How can I get the URL to the Web page the clipboard was copied from?


When you copy content from a Web page to the clipboard and then paste it into OneNote, OneNote pastes the content but also annotates it "Pasted from ...". How does OneNote know where the content was copied from?

As noted in the documentation for the HTML clipboard format, Web browsers can provide an optional Source­URL property to specify the Web page the HTML was copied from.

Let's write a Little Program that mimics what OneNote does, but just in plain text, because I don't want to try to parse HTML. This is much easier to do in C#, because the BCL provides most of the helper functions.

using System;
using System.IO;
using System.Windows;

class Program {
 [STAThread]
 public static void Main() {
  System.Console.WriteLine(Clipboard.GetText());
  using (var sr = new StringReader(
               Clipboard.GetText(TextDataFormat.Html))) {
   string s;
   while ((s = sr.ReadLine()) != null) {
    if (s.StartsWith("SourceURL:")) {
     System.Console.WriteLine("Copied from {0}", s.Substring(10));
     break;
    }
   }
  }
 }
}

First, we get the text from the clipboard and print it. That's the easy part.

Next, we get the HTML text from the clipboard. This is a bunch of text in a particular format. We look for an entry that specifies the Source­URL; if we find it, then we print the URL.

This code is rather sloppy. For example, if the HTML itself contains the string SourceURL:haha-fakeout, we risk misdetecting it as the source. To do this properly, we would have to verify that the string appears in the header area of the HTML (before the first StartFragment).

But this is a Little Program, so I can skip all that stuff.

Here's a sketch of the equivalent C/C++ version:

int __cdecl main(int, char **)
{
 if (OpenClipboard(NULL)) {

  // Obtain the Unicode text and print it
  HANDLE h = GetClipboardData(CF_UNICODETEXT);
  if (h) {
   PCWSTR pszPlainText = GlobalLock(h);
   ... print pszPlainText ...
   GlobalUnlock(h);
  }

  // Obtain the HTML text and extract the SourceURL
  h = GetClipboardData(RegisterClipboardFormat(TEXT("HTML Format")));
  if (h) {
   PCSTR pszHtmlFormat = GlobalLock(h);
   ... break pszHtmlFormat into lines ...
   ... look for a line that begins with "SourceURL:" ...
   ... if found, print it ...
   GlobalUnlock(h);
  }
  CloseClipboard();
 }
 return 0;
}
Comments (18)
  1. Gabe says:

    If there is no SourceURL, there is the possibility that the copying program put a <BASE> element in the HTML that you can use for a source.

  2. kantos says:

    I never cease to be amazed at the lack of just basic RAII helpers that are not provided with the windows SDK… even a basic clipboard that always ensure that GlobalUnlock is called would be useful

    [Windows is a cross-language platform. It focuses on making things possible from any language. If you have a language that supports RAII, then you can add RAII wrappers around the core functionality. -Raymond]
  3. Nick says:

    Ah, so that's what OneNote is doing when it helpfully says what site you pasted in an HTML fragment from.
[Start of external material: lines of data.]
## Mg1 O3 Zn2 [P3m1, trigonal], Li_{Zn} defect (site 4 of 4), sublattice concentration 1/16
r2SCAN+rVV10 results
substitution energy: 0.93 eV

## 1T-TiS2 [P-3m1], Li substituting for Ti, 1 in 9
r2SCAN meta-GGA results
remark: doubtful: it includes the strain energy of another functional's geometry
substitution energy: 4.87 eV

## 211 MAX phase Nb₂AlC, Mn_{Al} defect, sublattice concentration 1/8
r2SCAN meta-GGA results
substitution energy: 1.15 eV

## BiSeO3Cl [P212121], Te substituting for Se, 1 in 4
GGA-PBEsol results
remark: doubtful: two programs disagree under PBEsol
substitution energy: -0.53 eV

## Se4 V5 [I4/m, tetragonal], Co_{V} defect (12-fold site), sublattice concentration 1/15
HSE06 hybrid DFT results
substitution energy: 2.35 eV

## Nb10 Ti1 [C2/m, monoclinic], Mo_{Nb} defect (site 1 of 5), sublattice concentration 1/30
GGA-PBEsol results
substitution energy: -0.23 eV

## Cr₃C₂ (chrome carbide) [Cmcm, orthorhombic], W_{Cr} defect (site 1 of 2), sublattice concentration 1/18
r2SCAN+rVV10 results
substitution energy: 0.69 eV

## Al6 C3 N2 [R3̄m, rhombohedral], Cr_{Al} defect (next to 3 C), sublattice concentration 1/18
r2SCAN meta-GGA results
remark: doubtful
substitution energy: 1.67 eV

## As1 Ba2 O1 P1 Zn2 [Cm, monoclinic], Cu_{Zn} defect (site 2 of 2), sublattice concentration 1/8
DFT-LDA results
remark: doubtful: it includes the strain energy of another functional's geometry
substitution energy: 0.83 eV

## Cr3 Cu2 S8 Ta1 [R3̄m, rhombohedral], Cd_{Cr} defect, sublattice concentration 1/6
r2SCAN meta-GGA results
remark: not the ground state
substitution energy: 2.17 eV

## TlSbSe2 [P1], As substituting for Se (site 2 of 4), 1 in 24
MACE-MPA-0 (machine-learned potential) results
substitution energy: 1.15 eV

## ordered Cu₂Te₀.₅Se₂.₅ [Pmmn, orthorhombic], Sb_{Se} defect (next to 4 Cu), sublattice concentration 1/20
r2SCAN meta-GGA results
substitution energy: 0.94 eV

## Zn4S3Se [R3m], Hg substituting for Zn (site 3 of 4), 1 in 16
r2SCAN+rVV10 results
substitution energy: 1.65 eV

## CaSn2Br6 [C2/m], Ga substituting for Sn, 1 in 6
HSE06 hybrid DFT results
remark: doubtful: it includes the strain energy of another functional's geometry
substitution energy: 1.09 eV

## Ca2 Cr1 O6 Ta1 [C2/m, monoclinic], Pb_{Cr} defect, sublattice concentration 1/4
r2SCAN+rVV10 results
remark: not the ground state
substitution energy: 6.10 eV

## rhombohedral BaBiO3 [R-3], Zr substituting for Bi (site 1 of 2), 1 in 8
HSE06 hybrid DFT results
remark: doubtful: it includes the strain energy of another functional's geometry
substitution energy: -7.35 eV

## Cd2 Hg1 S2 Se1 [Imm2, orthorhombic], As_{Se} defect, sublattice concentration 1/5
r2SCAN-L results
remark: doubtful: it includes the strain energy of another functional's geometry
substitution energy: 1.77 eV

## monoclinic LaTaO4 [P21/c], Mo substituting for Ta, 1 in 4
GGA-PBEsol results
substitution energy: 3.82 eV

## Mo1 N1 Ta1 [P4/nmm, tetragonal], Se_{N} defect, sublattice concentration 1/8
r2SCAN+D3(BJ)+SOC results
substitution energy: 5.47 eV

## Ni7 Ru1 [Fm3̄m, cubic], Cu_{Ru} defect, sublattice concentration 1/4
r2SCAN+rVV10 results
substitution energy: -0.63 eV

## ScRhCu2 [P4/mmm], Mn substituting for Rh, 1 in 8
GGA-PBEsol results
substitution energy: 2.21 eV

## Mg1 O6 Pd3 [Cmmm, orthorhombic], Ir_{Pd} defect (6-fold site), sublattice concentration 1/12
GGA-PBEsol results
substitution energy: -0.67 eV

## TiNiAl2 [P3m1], Au substituting for Ni, 1 in 9
DFT-LDA results
remark: doubtful: it includes the strain energy of another functional's geometry
substitution energy: 0.20 eV

## Y4SiGeS2 [I-4m2], P substituting for Ge, 1 in 4
WC results
remark: doubtful: it includes the strain energy of another functional's geometry
substitution energy: -1.81 eV

## InTe (indium monotelluride) [C2/m, monoclinic], Sn_{In} defect (site 2 of 3), sublattice concentration 1/18
PBEsol+D3(BJ) results
remark: doubtful: it includes the strain energy of another functional's geometry
substitution energy: 0.50 eV

## B2 cobalt monosilicide, Mn_{Si} defect, sublattice concentration 1/16
MACE-MPA-0 (machine-learned potential) results
substitution energy: -0.93 eV

## La7Rh3 [P63mc], Ir substituting for Rh, 1 in 12
r2SCAN meta-GGA results
substitution energy: -0.23 eV

## InGaNAs [Pmc21], C substituting for N, 1 in 8
HSE06 hybrid DFT results
remark: doubtful: it includes the strain energy of another functional's geometry
substitution energy: 2.38 eV

## ordered Sn₀.₄₃₇₅Ge₀.₃₇₅Si₀.₁₈₇₅ [Pm, monoclinic], In_{Sn} defect (site 1 of 7), sublattice concentration 1/14
MACE-MPA-0 (machine-learned potential) results
substitution energy: 0.28 eV

## Ag2 Ru1 Zn5 [C2/m, monoclinic], Mg_{Zn} defect (next to 4 Ru and 8 Zn), sublattice concentration 1/20
vdW-DF-cx results
remark: doubtful: it includes the strain energy of another functional's geometry
substitution energy: 0.21 eV

## Sb₂Te₃ (antimony(III) telluride) [Fdd2, orthorhombic], Cd_{Sb} defect, sublattice concentration 1/12
SevenNet-l3i5 (machine-learned potential) results
substitution energy: -0.47 eV

## Al2 In6 N5 P3 [P1, triclinic], Co_{Al} defect (next to 1 N), sublattice concentration 1/4
r2SCAN meta-GGA results
substitution energy: 2.44 eV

  4. Wow! A C# example. What a sight for the sore eyes.

  5. Brian_EE says:

    @FleetCommand: Your eyes are still sore from reading Raymond's Friday post and subsequent response?

  6. Joshua says:

    [then you can add RAII wrappers around the core functionality. -Raymond]

    Following up:

    template <class T> class GlobalMemoryRegion {

      private:

         HGLOBAL h;

         T ptr;

      public:

         GlobalMemoryRegion(HGLOBAL hmem) : h(hmem) { ptr = (T)GlobalLock(h); }

         ~GlobalMemoryRegion() { GlobalUnlock(h); ptr = NULL; }

         operator T () { return ptr; }

         operator const T () const { return ptr; }

    }

  7. @Brian_EE: Not really, dear. I am not alien to personal attacks and assumption of bad faith. Once I gave a feedback to a collage professor that in an essay he has written for students, it is better for him to use a less formal language. Well, he downgraded the language to the level of street talk and literally added four F-words just to prove I am an idiot. Cost him his tenure review four years later. I just am mildly surprised what in my post hurt Raymond's feeling so much. I tried to be as courteous as possible. I myself welcome such input in my own blog. Damn, it helped me a lot too.
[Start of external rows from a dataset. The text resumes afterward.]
Calculated properties

Calculations on Rb2PtCl6 (space group Fm-3m) (on the lattice of K2PtCl6) with GW (G0W0@PBE) yield a calculated energy gap of 3.97 eV.
With r2SCAN, we obtain for Ag3Cu4Al3 (space group P3m1, #156) ((0001) in-plane biaxial strain of +1.5%) a calculated energy gap of 0.00 eV.
Calculations on rock salt sodium bromide with PBE+D3(BJ) yield a one-third of the trace of the high-frequency dielectric tensor of 2.908, a zero-frequency electronic refractive index (directional average) of 1.705 and a ne − no of 0.000. Experiment gives it an electronic permittivity of 2.59 and a refractive index of 1.641 (at 589 nm, 298 K).
With vdW-DF-cx, we obtain for L10 CoNi (space group P4/mmm, #123) (remark: without LO-TO splitting) a highest phonon wavenumber at q = 0 (without LO–TO splitting) of 317 cm⁻¹.
With Stillinger-Weber (force field), we obtain for a two-dimensional crystal of WMoS3Se (uniaxial strain of -1.6% in the sheet plane, transverse to the shortest primitive vector) a strain energy per atom of 2.553 meV atom⁻¹ and a uniaxial stress (tension positive) of -1.772 N/m.
With r2SCAN, we obtain for TiV2NbO8 (space group Immm, #71) a magnetic moment of 0.25 Bohr magnetons per atom.
With LDA, we obtain for MgZnO2 (space group P3m1, #156) (uniaxial strain ε = +1.6% along [0001]) an atomic volume of 11.6 Å^3/atom.
Calculations on SnGeSe4 (space group P21/c) (+1.6% uniaxial strain along [010], other dimensions held) with PBEsol yield a mean nearest-neighbour distance of 2.566 Å, a minimum distance from Ge to its nearest neighbors of 2.787 Å and a longest Ge–neighbour distance in the first coordination sphere of 2.809 Å.
With PBEsol, we obtain for Mg3Zn5O8 (space group P3m1, #156) (applied [11-20]–[0001] shear of +1.5%) a hole effective mass (harmonic mean over directions) of 0.910 m_e, a strain energy per atom of 0.321 meV atom⁻¹ and a shear component of the stress tensor of 0.611 GPa.
Calculations on WMo3 (space group Cmmm) (-4.5% uniaxial strain along [010], other dimensions held) with PET-OMAD-S (machine-learned potential) yield a strain energy per atom of 42.51 meV atom⁻¹ and a σ (uniaxial, tension positive) of -20.60 GPa.
Calculations on ScAl3N4 (space group Cm, #8) (in the GaAl3N4 lattice) with LDA yield a me* of 1.08 m_e.
With PBE, we obtain for InGaO3 (space group R3c) a formation energy of -1.65 eV/atom.
Calculations on Sr2CeWS6 (space group P4/mmm, #123) with SevenNet-0 (machine-learned potential) yield a formation energy of -1.24 eV/atom.
With r2SCAN, we obtain for In5AlAs6 (space group P-4m2) (at 6 GPa) an a-axis length of 4.154 Å, a unit cell dimension c of 17.59 Å, a density of 5.746 g/cm^3, a mean nearest-neighbour distance of 2.530 Å and an average of the 4 shortest interatomic distances from the As site of 2.544 Å.
Calculations on sodium metasilicate (space group Cmc21, #36) ((010) in-plane biaxial strain of +1%) with WC yield a me* of 0.47 m_e.
Calculations on La2ScInO6 (space group P4/mmm, #123) with MACE-MPA-0 (machine-learned potential) yield a shear modulus (VRH average) of 74.88 GPa, a VRH-averaged elastic modulus E of 193.6 GPa, an elastic modulus C11 of 259.7 GPa, an elastic modulus C12 of 135.0 GPa, an elastic modulus C13 of 79.54 GPa and an elastic modulus C33 of 296.1 GPa.
Calculations on Cu2InGaO4 (space group P-3m1, #164) (uniaxial strain ∥ [0001]: +1.5%, transverse dimensions constant) with GW (G0W0@PBE) yield a calculated minimum direct energy gap of 2.087 eV.
With GW (G0W0@LDA), we obtain for LiNaO (space group P4/nmm, #129) a calculated energy gap of 5.96 eV.
With PBEsol, we obtain for Pt2Ir2GeSi3 (space group Pm, #6) (in the Pt2Ni2GeSi3 lattice) a mean nearest-neighbour distance of 2.377 Å and an average of the 10 shortest interatomic distances from the Ir site of 2.595 Å.
With rSCAN, we obtain for wolframite-type scandium niobate (space group P2/c, #13) a calculated minimum direct energy gap of 3.786 eV. When it is measured, the band gap is 4.8 eV (monoclinic wolframite-type, powder, UV-vis diffuse reflectance).
Calculations on ZrSeS (space group P-3m1, #164) with PBE+D3(BJ) yield a shear modulus (VRH average) of 26.28 GPa, a VRH-averaged elastic modulus E of 63.77 GPa, an elastic modulus C11 of 117.9 GPa, an elastic modulus C12 of 22.25 GPa, an elastic modulus C13 of 10.18 GPa and an elastic modulus C33 of 47.54 GPa.
With PBE, we obtain for CeSi (space group Pnma) (-3% uniaxial strain along [010]) an a-axis length of 8.300 Å, a unit-cell edge length b of 3.772 Å, a unit cell dimension c of 5.858 Å, a density of 6.092 g/cm^3, a mean nearest-neighbour distance of 2.730 Å and a minimum distance from Ce to its nearest neighbors of 3.019 Å. In the lab, CeSi (Pnma) shows a = 8.3, b = 3.955, c = 5.952 Å (diffraction, on the paper's own axes). In the lab, unstrained CeSi (Pnma) shows a density of 5.67 g/cm³ (X-ray density).
With PBEsol, we obtain for a two-dimensional crystal of WSSe (biaxial strain ε∥ = +1.2%) a minimum optical phonon frequency ω_min at the Γ point (imaginary modes negative) of 200.8 cm⁻¹.
Calculations on K5AgSe3 (space group P-62m, #189) with PW91 yield a calculated energy gap of 1.12 eV.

    But I love C# and certainly welcome more use of it in this blog.

  8. bill s says:

    <i>Once I gave a feedback to a collage professor that in an essay he has written for students, it is better for him to use a less formal language. Well, he downgraded the language to the level of street talk and literally added four F-words just to prove I am an idiot. Cost him his tenure review four years later.</I>

    And you're, like, proud of this or something? Get a life, man.

  9. John Doe says:

    @bill s, it's about showing the point: if you take criticism to the ridicule, expose yourself to the ridicule, risk making yourself a figure of ridicule.

    But comments to that post should be on that post, not here.

    BTW, that John Doe, "The longer version is much better.", it's not me, it's another John Doe.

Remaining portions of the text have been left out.